When I first went into perfumerie, I believed that everything had to be natural. I had heard about the danger of parabens and phthalates, and thought that synthetics should be avoided at all cost. But a little more research taught me that you can both harvest nature’s best scents and ingredients, and use synthetics to expand your range, while preserving the environment we care about.

The truth is, natural scents are limited, and at times unpredictable. I wanted to offer my customers more than the same lavender or vetiver scent they could get anywhere else, while creating a product that I could feel safe wearing and giving my friends and family. 

 One of my first forays into using synthetics came out of my desire to capture the complexity of the California Coast in a bottle. I wanted a scent that could evoke the ocean breeze, and found Calone, an oceanic, salty, watery scent that reminds me of swimming amongst the algae. 

 If I had wanted to create the same complex scent using only natural ingredients, I would have needed to use ambergris (which comes from sperm whales and is extremely expensive) and kelp, which would add instability and change its odor profile over time. Whereas Calone is a light, ethereal scent that lifts a perfume and adds sillage (the lingering of a scent), essential oils would make the perfume heavier, flatter, and less complex. 

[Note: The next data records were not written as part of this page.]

Values estimated by a neural network for real and hypothetical materials

| Compound | Space group | Theory | Remark | Estimated band gap volume deformation potential [eV] |
|---|---|---|---|---|
| O8 Sr2 Ti3 | C2/m | ML-r2SCAN meta-GGA | - | -1.12 |
| Cs2Pd(NO2)2I2 | Cmce | ML-r2SCAN meta-GGA | - | 2.49 |
| C4H4O3N2 | P212121 | ML-r2SCAN+rVV10 | - | 1.03 |
| O5 Sr2 Y2 | Pnnm | ML-r2SCAN meta-GGA | - | -1.50 |
| Ge2 S3 Se1 | Pm | ML-r2SCAN+rVV10 | - | 1.45 |
| Br1 Eu1 O1 | R-3m | ML-r2SCAN+rVV10 | - | -0.17 |
| Al4 B6 O15 | R3 | ML-r2SCAN meta-GGA | - | -5.27 |
| RbGaCo3F10 | R-3 | ML-r2SCAN+U | - | 0.16 |
| Fe2 H1 K1 S4 | P21/c | ML-r2SCAN+rVV10 | - | 0.75 |
| C6H6BaN8O4 | C2/c | ML-r2SCAN+rVV10 | - | 1.33 |
| Na8SiSb4 | Fd-3m | ML-r2SCAN+rVV10 | - | 0.09 |
| Cs2 Cu1 Se4 V1 | Fddd | ML-r2SCAN+rVV10 | - | -0.21 |
| Na6 O8 Pt1 | F222 | ML-r2SCAN meta-GGA | - | -0.39 |
| Cu1 Rb2 S3 Tl1 | Cm | ML-r2SCAN+rVV10 | - | -1.17 |
| YNi3O2(SeO3)2Cl | Pmmn | ML-r2SCAN meta-GGA | - | 0.79 |
| Mg2CoCuNi2F13 | C2/c | ML-r2SCAN+U | - | 1.31 |
| Al3 Hf8 In1 O18 Te6 | I4/mmm | ML-r2SCAN+rVV10 | - | 0.37 |
| Nd1 Se2 Tl1 | R-3m | ML-r2SCAN+rVV10 | 4f levels left out | 5.12 |
| Rb1 S2 Sm1 | P63/mmc | ML-r2SCAN+rVV10 | 4f levels left out | 1.86 |
| As1 Fe2 Ga1 O5 | Pbam | ML-r2SCAN+U | - | -0.37 |
| I3 O5 Sb3 Sn2 | P-1 | ML-r2SCAN+U+rVV10 | - | 1.74 |
| CuAlCr4S8 | F-43m | ML-r2SCAN meta-GGA | - | 1.18 |
| Ba1 Ni1 O5 Y2 | Pnma | ML-r2SCAN meta-GGA | - | 2.53 |
| Be1 O4 Sr3 | Cmmm | ML-r2SCAN meta-GGA | - | -2.37 |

In my perfume classes, I learned about the IFRA (International Fragrance Association) standards, which test and categorize synthetic scents for safe use in perfumes around the world. The US doesn’t have regulatory standards for fragrance, which means there are dangerous synthetic compounds out there. I follow the European standards, which opens up an entire world of fragrances I could have only dreamed of, while assuring that my fragrances are safe and ethically sourced.

Synthetics are also often more sustainable than their natural counterparts. Sandalwood for instance can now be replicated without cutting any trees. Musk, a scent used in lots of perfumes for its woodsy, sexy smell, used to come from musk deer genitals, and had to be extracted in a cruel and violent way. Now, the scent has been replicated synthetically, and that same scent can be used cruelty-free.

 At ThereThen we are committed to creating fragrances that are clean, safe, local, cruelty-free, and environmentally-conscious. We respect our customers enough to be fully transparent, so you can make the best decision for yourself.